17. Hamilton Grange National Memorial
You know you’ve made it when you own a ‘grange’ country manor (the next level unlocks when a hit Broadway musical is written about your life). Hamilton Grange is the Federal-style country retreat where Alexander Hamilton spent quieter, pre-death-by-duel New York days. You’re able to walk through on your own, but a guided tour is necessary to see the historically furnished rooms. They’re offered three times daily.
18. The High Line
It may technically be a public park, but the expanding The High Line project has the impact and feel of a real-life tourist attraction, complete with its own opening hours of 7am to 7pm.

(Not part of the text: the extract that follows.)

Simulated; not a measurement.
{"formula": "SnNb2O6", "space_group": "R3m", "property": "spin–orbit splittings at the band edges", "method": {"name": "r²SCAN with spin–orbit coupling", "program": "dft", "known_error": "In our tests on 11 semiconductors with no atom heavier than tellurium, r²SCAN's split-off energies were typically 5% under the measured ones (in Carrier and Wei, arXiv:cond-mat/0403409), while its gaps are usually too narrow, and its spin splittings have had only one test against measurement (Sakano et al., arXiv:1205.3005)."}, "notes": ["The bands, and so the gap, were made self-consistent with spin–orbit coupling, with no atom moved.", "Coordinates of k are in the reciprocal axes of the conventional cell.", "The remaining notes are on the crystal's structure and ground state.", "The gap in r²SCAN is typically 20 to 30% too narrow, by our tests."], "caution": "The crystal's structure or ground state is in some doubt; see the notes after the results.", "values": {"r²SCAN_gap_without_the_coupling_eV": 2.44, "r²SCAN_gap_with_the_coupling_eV": 2.42, "valence_top_at": "near k = (0, 0.54, 0.46)", "conduction_bottom_at": "near k = (0.33, 0.33, 0)", "valence_spin_splitting_meV": 0, "conduction_spin_splitting_meV": 26}, "measured": ["Measured on SnNb2O6 (C2/c): optical gap 2.3 eV (powder, diffuse reflectance).", "Measured on Nb2SnO6 (C2/c): optical gap 2.33 eV (roughly, with about 2.45 eV in most powders from a flux, at an unstated temperature, by diffuse reflectance)."], "structure": {"cell": {"a": 10.583, "c": 11.589}, "sites": [["Sn", "3a", 0, 0, 0], ["Sn", "3a", 0, 0, 0.2716], ["Sn", "3a", 0, 0, 0.6116], ["Nb", "18c", 0.0169, 0.3383, 0.1366], ["O", "9b", 0.0892, 0.9108, 0.1287], ["O", "9b", 0.1554, 0.8446, 0.789], ["O", "9b", 0.1799, 0.8201, 0.5136], ["O", "9b", 0.2339, 0.7661, 0.1764], ["O", "18c", 0.0499, 0.381, 0.9837]], "relaxed_in": "r²SCAN", "starting_structure": "a guess, made by putting other elements into another crystal's structure, and relaxing or resizing it with learned potentials"}, "ground_state": {"method": "r²SCAN", "program": "dft", "energy_above_hull_meV_per_atom": 30, "magnetic_order": "none"}, "notes_on_the_results": {"notes": ["Without the coupling, neither edge is a threefold level that lies clear of the other bands, so no split-off energy is given.", "Spins at the valence edge: the band's two branches lie within 1 meV of each other. The edge is a valley away from the k-points at which time reversal makes them meet, so it has no linear coefficient.", "Spins at the conduction edge: the band's two branches lie 26 meV apart. The edge lies 0.198 Å⁻¹ from the zone-boundary point k = (0.5, 0.5, 0), where time reversal makes them meet, and 28 meV lower than the band there. That is more than the splitting, so the edge has been moved by something else, and no linear coefficient describes it. Close to that point the band's branches part by 2αk, with α of 0.12 eV Å along [1 1 0], 0.08 along [1 −1 0], and next to nothing at right angles to both, which doesn't count as the edge's.", "The remaining notes are on the crystal's structure and ground state.", "The crystal lies 30 meV per atom above another structure of this formula, a measured one (COD 9004194) in space group C2/c."]}, "run_times": {"this_property": ["r²SCAN+SOC single point with band energies (27 atoms, 32 k-points, with a search for the band edges over many further k-points): 67 s on 16 vCPUs (AMD EPYC)."]}}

Created from an abandoned stretch of elevated railroad track, the landscaping of this park (which stands 30 feet in the air) connects the Meatpacking District with Chelsea’s galleries, ending at the Javits Center on the south side of Hell’s Kitchen. There are wonderful views of the Hudson River and of pedestrians on the sidewalks below. Keep an eye out for pop-up public art installations and events.
19. Japan Society
The films and lectures usually involve a ticket, but the gallery exhibits at the Japan Society, which focuses on Japanese art, are free from 6pm to 9pm on Fridays.
20. National Museum of the American Indian
Situated in the spectacular former Alexander Hamilton U.S. Customs House (1907), the National Museum of the American Indian is one of the country’s finest collections of Native American art. The focus of its million-plus items, as well as its programs, is on culture rather than history.

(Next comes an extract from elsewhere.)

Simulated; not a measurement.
{"formula": "FeV2O4", "space_group": "Fd-3m", "property": "the elastic constants, and the bulk, shear and Young's moduli", "method": {"name": "small strains, starting from the crystal as relaxed in revTPSS", "program": "VASP 6.6.1", "run_in": "revTPSS", "as_run": ["VASP strained the relaxed crystal, in revTPSS."], "in_general": "The cell is strained slightly along each independent direction, its atoms are relaxed, and the elastic constants are read from the stresses, in the ground state's own method and magnetic order. The moduli are Hill's means for a dense polycrystal at 0 K. They say how a perfect crystal gives at first, and nothing of when it yields or breaks. Our DFT code, VASP or ABINIT gives the forces and stresses, and our own scripts fit the constants to them. Outside our DFT code they also relax the atoms, and they correct VASP's stress for its cutoff.", "caveats": ["The ground state's runs didn't search the filling of the open d or f shell, so a state of lower energy, perhaps with a gap, may have been missed."]}, "notes": ["VASP strained the relaxed crystal, in revTPSS."], "structure": {"origin_choice": 2, "cell": {"a": 8.411}, "sites": [["Fe", "8a", 0.125, 0.125, 0.125], ["V", "16d", 0.5, 0.5, 0.5], ["O", "32e", 0.2603, 0.2603, 0.2603]], "relaxed_in": "revTPSS", "starting_structure": "a measured one from the Crystallography Open Database"}, "values": {"bulk_modulus_in_GPa": null, "shear_modulus_in_GPa": null, "Young's_modulus_in_GPa": null}, "notes_on_the_results": {"notes": ["Stiffness: no result. A strained cell's calculation didn't finish."]}, "run_times": {"this_calculation": ["The learned potential PET-OMat, finite-difference Hessian to precondition DFT's relaxation (14 atoms): 11 s on 4 vCPUs (AMD EPYC).", "VASP, revTPSS relaxation in a fixed cell for the elastic constants, with its SCF unconverged (14 atoms, 10×10×10 k-mesh, spin-polarised): 4.5 h on 32 vCPUs (Intel Xeon).", "VASP, check of an input that wasn't run for the elastic constants, unfinished: 2 s on 32 vCPUs (AMD EPYC).", "VASP, revTPSS relaxation in a fixed cell for the elastic constants, unfinished (14 atoms, 10×10×10 k-mesh, spin-polarised): 5.0 h on 32 vCPUs (AMD EPYC).", "Together these used 305 vCPU-hours."]}}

21. New York Public Library
New York’s most famous library, also known as the Stephen A. Schwarzman Building, is situated in a grand Beaux-Arts icon east of Times Square. Fronted by marble lions named “Patience” and “Fortitude,” it’s a jaw-dropper to walk through – particularly the reading room fit for 500 patrons poring over tomes under the library’s original Carrère and Hastings lamps. There are exhibits too, including a copy of the original Declaration of Independence, a Gutenberg Bible, plus 431,000 old maps. Free tours take place at 11am and 2pm Monday to Saturday, with an exhibition tour at 2pm on Sunday.
22. Shakespeare at Sunset
You can try your luck to win free tickets to Shakespeare in the Park, managed by The Public Theatre, via the digital lottery and standby lines, but just in case you don’t win, you can also get your fix of the Bard – with some romantic lighting – at Shakespeare at Sunset, hosted by New York Classical Theatre at non-traditional public venues across the city, including the Brooklyn waterfront.
23. New York Earth Room
Now for something completely different. The Earth Room, Walter De Maria’s 1977 art installation, is a single room filled with 280,000 pounds of dirt, combining the framework of an ordinary office with the scent of a wet forest. Strange? A little. Memorable? Definitely.

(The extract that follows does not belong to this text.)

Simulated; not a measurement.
{"formula": "BaSr2AlO4F", "space_group": "I4/mcm", "property": "Bader charges", "method": {"name": "r²SCAN, with Bader's analysis of the density", "program": "our DFT code", "known_error": "In our tests on over 100 crystals, our DFT code's and VASP's mean charges of an element differed by 0.01 e in the median, and by about 0.3 e at most, in perchlorates, where our DFT code's match a calculation with all the electrons."}, "notes": ["A Bader charge is not an oxidation state: in a salt it's usually smaller, and in an alloy it also counts how the atoms share the space.", "Our own script averages the atoms' charges, and gives any maximum of the density on a bond between two like atoms of a non-metal or metalloid to those atoms.", "The remaining notes are on the crystal's structure and ground state.", "The gap in r²SCAN is typically 20 to 30% too narrow, by our tests."], "structure": {"cell": {"a": 6.901, "c": 11.207}, "sites": [["Ba", "4a", 0, 0, 0.25], ["Sr", "8h", 0.1688, 0.6688, 0], ["Al", "4b", 0, 0.5, 0.25], ["O", "16l", 0.1384, 0.6384, 0.3535], ["F", "4c", 0, 0, 0]], "relaxed_in": "r²SCAN", "starting_structure": "a calculated one from the Materials Cloud three-dimensional crystals database, as copied in the data set Massive Atomic Diversity"}, "values": {"mean_charges_e": {"Ba": 1.58, "Sr": 1.6, "Al": 2.52, "O": -1.61, "F": -0.86}, "mean_basin_volumes_Å3": {"Ba": 22.6, "Sr": 15.7, "Al": 3.6, "O": 15.8, "F": 12.8}}, "ground_state": {"method": "r²SCAN", "program": "our DFT code", "energy_above_hull_meV_per_atom": 0, "magnetic_order": "none"}, "run_times": {"this_property": ["Our DFT code, r²SCAN single point with Bader charges (18 atoms, 144 k-points): 10 s on 4 vCPUs (AMD EPYC)."]}}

24. Socrates Sculpture Park
Overlooking Roosevelt Island and the Upper East Side on the East River, the former landfill site turned Socrates Sculpture Park is a playful and free outdoor museum and public park with large-scale interactive sculptures and multimedia art installations. On Wednesdays in the summer, free movie screenings take place, with an emphasis on foreign films, preceded by corresponding music and cultural performances.
25. Staten Island Ferry
The Statue of Liberty is a must-see, but the ferry tours there start at $18 for adults. Enter the Staten Island Ferry, which cuts across the New York Harbor 24 hours a day, 7 days a week, offering a stellar view of Lady Liberty, for absolutely free (and bonus: there’s food and drinks for sale on board). Having been in service since 1905, the ferry carries 19 million people across the harbor each year.